[Asterisk-Dev] channel driver sample - Coding/Transcoding/Conferences

Steve Underwood steveu at coppice.org
Sat Jul 3 10:42:28 MST 2004


Jeremy McNamara wrote:

> Miroslav Nachev wrote:
>
>> Dear Jeremy,
>>
>> JM> Why?  You are going to have two PCI bus transits adding totally
>> JM> unecessary latency.
>>
>>    Also the latency from Memory Switching combining with DSP coding
>> Speed is smaller than Host CPU Coding where you need of very power
>> Host CPU which is expensive variant.
>
>
>
> Say what?
>
> With todays CPU power there is absolutely no need for expensive DSPs. 
> This is why Digium didn't design hardware with DSPs on board.

I'm all in favour of host DSP code, and put much of the DSP into *.

Say what?

A high end DSP is *far* cheaper than a Pentium, and consumes a tiny 
fraction of the power. Also, a Pentium doesn't really have the 
processing grunt needed for serious DSP - say, several E1s worth of echo 
cancellation + G.729 coding. You need clusters of DSP chips for that. 
However, most people only use a few channels, or do lightweight 
processing, and for them host CPU DSP is the effective choice.
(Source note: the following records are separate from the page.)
Relaxed crystal structures

Ge5Sb2Te5 (P3m1), relaxed in r2SCAN+D4:
{"group": "P3m1", "cell": {"a": 4.186, "c": 22.536}, "sites": [["Sb", "1a", 0, 0, 0], ["Sb", "1b", "1/3", "2/3", 0.07], ["Ge", "1c", "2/3", "1/3", 0.1607], ["Te", "1a", 0, 0, 0.2234], ["Ge", "1b", "1/3", "2/3", 0.3237], ["Te", "1c", "2/3", "1/3", 0.3871], ["Ge", "1a", 0, 0, 0.4879], ["Te", "1b", "1/3", "2/3", 0.5513], ["Ge", "1c", "2/3", "1/3", 0.6522], ["Te", "1a", 0, 0, 0.7154], ["Ge", "1b", "1/3", "2/3", 0.8166], ["Te", "1c", "2/3", "1/3", 0.8795]]}

Ge4SbTe5 (I4/m), relaxed in r2SCAN+D4:
{"group": "I4/m", "cell": {"a": 9.477, "c": 6.025}, "sites": [["Sb", "2a", 0, 0, 0], ["Ge", "8h", 0.1986, 0.3977, 0], ["Te", "2b", 0, 0, 0.5], ["Te", "8h", 0.3073, 0.1018, 0]]}

Ge5Sb2Te5 (P3m1), relaxed in r2SCAN+D4:
{"group": "P3m1", "cell": {"a": 4.214, "c": 21.505}, "sites": [["Sb", "1a", 0, 0, 0], ["Ge", "1b", "1/3", "2/3", 0.076], ["Te", "1c", "2/3", "1/3", 0.1579], ["Ge", "1a", 0, 0, 0.2343], ["Te", "1b", "1/3", "2/3", 0.3156], ["Sb", "1c", "2/3", "1/3", 0.4072], ["Te", "1a", 0, 0, 0.4894], ["Ge", "1b", "1/3", "2/3", 0.5923], ["Te", "1c", "2/3", "1/3", 0.6591], ["Ge", "1a", 0, 0, 0.7635], ["Te", "1b", "1/3", "2/3", 0.8295], ["Ge", "1c", "2/3", "1/3", 0.9355]]}

Ge5Sb2Te5 (Cm), relaxed in r2SCAN+D4:
{"group": "Cm", "cell": {"a": 21.949, "b": 4.226, "c": 7.641, "beta": 109.27}, "sites": [["Sb", "2a", 0, 0, 0.99], ["Ge", "2a", 0.3369, 0, 0.0229], ["Ge", "2a", 0.6783, 0, 0.0382], ["Te", "2a", 0.5909, 0, 0.2265], ["Te", "2a", 0.9174, 0, 0.2172], ["Sb", "2a", 0.2564, 0, 0.2337], ["Ge", "2a", 0.1737, 0, 0.5112], ["Ge", "2a", 0.5096, 0, 0.5214], ["Ge", "2a", 0.8245, 0, 0.4868], ["Te", "2a", 0.7515, 0, 0.7131], ["Te", "2a", 0.0893, 0, 0.7179], ["Te", "2a", 0.42, 0, 0.7112]]}

Ge5Sb2Te5 (Cm), relaxed in r2SCAN+D4:
{"group": "Cm", "cell": {"a": 21.848, "b": 4.186, "c": 7.826, "beta": 107.67}, "sites": [["Sb", "2a", 0, 0, 0.995], ["Ge", "2a", 0.3256, 0, -0.0255], ["Ge", "2a", 0.6602, 0, -0.0156], ["Sb", "2a", 0.5792, 0, 0.2004], ["Te", "2a", 0.9003, 0, 0.1765], ["Te", "2a", 0.2368, 0, 0.1682], ["Ge", "2a", 0.1616, 0, 0.4846], ["Ge", "2a", 0.4962, 0, 0.476], ["Ge", "2a", 0.8265, 0, 0.4758], ["Te", "2a", 0.7376, 0, 0.6737], ["Te", "2a", 0.0714, 0, 0.6721], ["Te", "2a", 0.4021, 0, 0.6625]]}

Ge3SbTe2 (R3m), relaxed in r2SCAN+D4:
{"group": "R3m", "cell": {"a": 4.15, "c": 67.693}, "sites": [["Sb", "3a", 0, 0, 0], ["Ge", "3a", 0, 0, 0.3508], ["Ge", "3a", 0, 0, 0.3869], ["Sb", "3a", 0, 0, 0.7379], ["Ge", "3a", 0, 0, 0.1026], ["Te", "3a", 0, 0, 0.457], ["Ge", "3a", 0, 0, 0.8244], ["Te", "3a", 0, 0, 0.1789], ["Ge", "3a", 0, 0, 0.5465], ["Te", "3a", 0, 0, 0.901], ["Ge", "3a", 0, 0, 0.2687], ["Te", "3a", 0, 0, 0.6231]]}

Ge5Sb2Te5 (Cm), relaxed in r2SCAN+D4:
{"group": "Cm", "cell": {"a": 14.322, "b": 4.188, "c": 12.217, "beta": 110.57}, "sites": [["Sb", "2a", 0.996, 0, 0.994], ["Ge", "2a", -0.0113, 0, 0.4909], ["Ge", "2a", 0.3222, 0, 0.1641], ["Ge", "2a", 0.317, 0, 0.6567], ["Ge", "2a", 0.655, 0, 0.319], ["Ge", "2a", 0.6495, 0, 0.8222], ["Te", "2a", 0.9634, 0, 0.2203], ["Te", "2a", 0.9573, 0, 0.7082], ["Te", "2a", 0.2943, 0, 0.377], ["Te", "2a", 0.2867, 0, 0.8696], ["Te", "2a", 0.6265, 0, 0.5397], ["Sb", "2a", 0.6421, 0, 0.0483]]}

Ge5Sb2Te5 (Cm), relaxed in r2SCAN+D4:
{"group": "Cm", "cell": {"a": 23.423, "b": 4.179, "c": 7.296, "beta": 107.42}, "sites": [["Sb", "2a", 0.002, 0, 0.002], ["Ge", "2a", 0.1657, 0, 0.4878], ["Ge", "2a", 0.3299, 0, -0.0157], ["Ge", "2a", 0.4992, 0, 0.4807], ["Ge", "2a", 0.663, 0, -0.0057], ["Ge", "2a", 0.8278, 0, 0.4869], ["Te", "2a", 0.0642, 0, 0.7042], ["Te", "2a", 0.228, 0, 0.2136], ["Te", "2a", 0.3915, 0, 0.7078], ["Sb", "2a", 0.571, 0, 0.2369], ["Te", "2a", 0.7282, 0, 0.7146], ["Te", "2a", 0.8941, 0, 0.2139]]}

Ge5Sb2Te5 (Pm), relaxed in r2SCAN+D4:
{"group": "Pm", "cell": {"a": 4.471, "b": 4.191, "c": 18.246, "beta": 93.93}, "sites": [["Sb", "1a", 0.01, 0, 0.994], ["Sb", "1b", 0.571, 0.5, 0.9851], ["Ge", "1b", 0.548, 0.5, 0.161], ["Te", "1a", 0.1298, 0, 0.1562], ["Ge", "1a", 0.0539, 0, 0.3305], ["Te", "1b", 0.6383, 0.5, 0.3182], ["Ge", "1b", 0.5547, 0.5, 0.4957], ["Te", "1a", 0.1351, 0, 0.4855], ["Ge", "1a", 0.0436, 0, 0.6609], ["Te", "1b", 0.6291, 0.5, 0.6501], ["Ge", "1b", 0.5303, 0.5, 0.8315], ["Te", "1a", 0.1135, 0, 0.8164]]}

Ge5Sb2Te5 (Cm), relaxed in optB86b-vdW:
{"group": "Cm", "cell": {"a": 22.01, "b": 4.211, "c": 7.658, "beta": 108.58}, "sites": [["Sb", "2a", 0, 0, 0.99], ["Ge", "2a", 0.3261, 0, -0.0294], ["Ge", "2a", 0.6598, 0, -0.0197], ["Sb", "2a", 0.5803, 0, 0.2046], ["Te", "2a", 0.9026, 0, 0.1835], ["Te", "2a", 0.2384, 0, 0.1749], ["Ge", "2a", 0.1628, 0, 0.4811], ["Ge", "2a", 0.4957, 0, 0.4707], ["Ge", "2a", 0.8261, 0, 0.4703], ["Te", "2a", 0.7402, 0, 0.6808], ["Te", "2a", 0.0732, 0, 0.6763], ["Te", "2a", 0.4031, 0, 0.6667]]}

Ge5Sb2Te5 (P3m1), relaxed in optB86b-vdW:
{"group": "P3m1", "cell": {"a": 4.219, "c": 21.855}, "sites": [["Sb", "1a", 0, 0, 0], ["Sb", "1b", "1/3", "2/3", 0.0729], ["Ge", "1c", "2/3", "1/3", 0.1654], ["Te", "1a", 0, 0, 0.2315], ["Ge", "1b", "1/3", "2/3", 0.3279], ["Te", "1c", "2/3", "1/3", 0.3946], ["Ge", "1a", 0, 0, 0.4918], ["Te", "1b", "1/3", "2/3", 0.5585], ["Ge", "1c", "2/3", "1/3", 0.6559], ["Te", "1a", 0, 0, 0.7225], ["Ge", "1b", "1/3", "2/3", 0.82], ["Te", "1c", "2/3", "1/3", 0.8862]]}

The *appearance* of DSPs being expensive is an artifact of the way the 
industry runs. DSP cards are priced at an extreme multiple of their 
actual cost, leading to a vicious circle - DSP cards are expensive so 
they have a small market. Why are they expensive? because they have a 
small market. E1 cards were like that too, until recently. Apply the 
Digium pricing strategy to a DSP card and it would not look too bad. Add 
an H.100 port to Digium's E1/T1 cards and the DSP card and maybe you are 
starting to build something nice. Sure, it starts to look a little like 
a Dialogic card. That isn't all bad, though, if its a reasonably priced 
open platform, instead of a Dialogic high priced straight-jacket.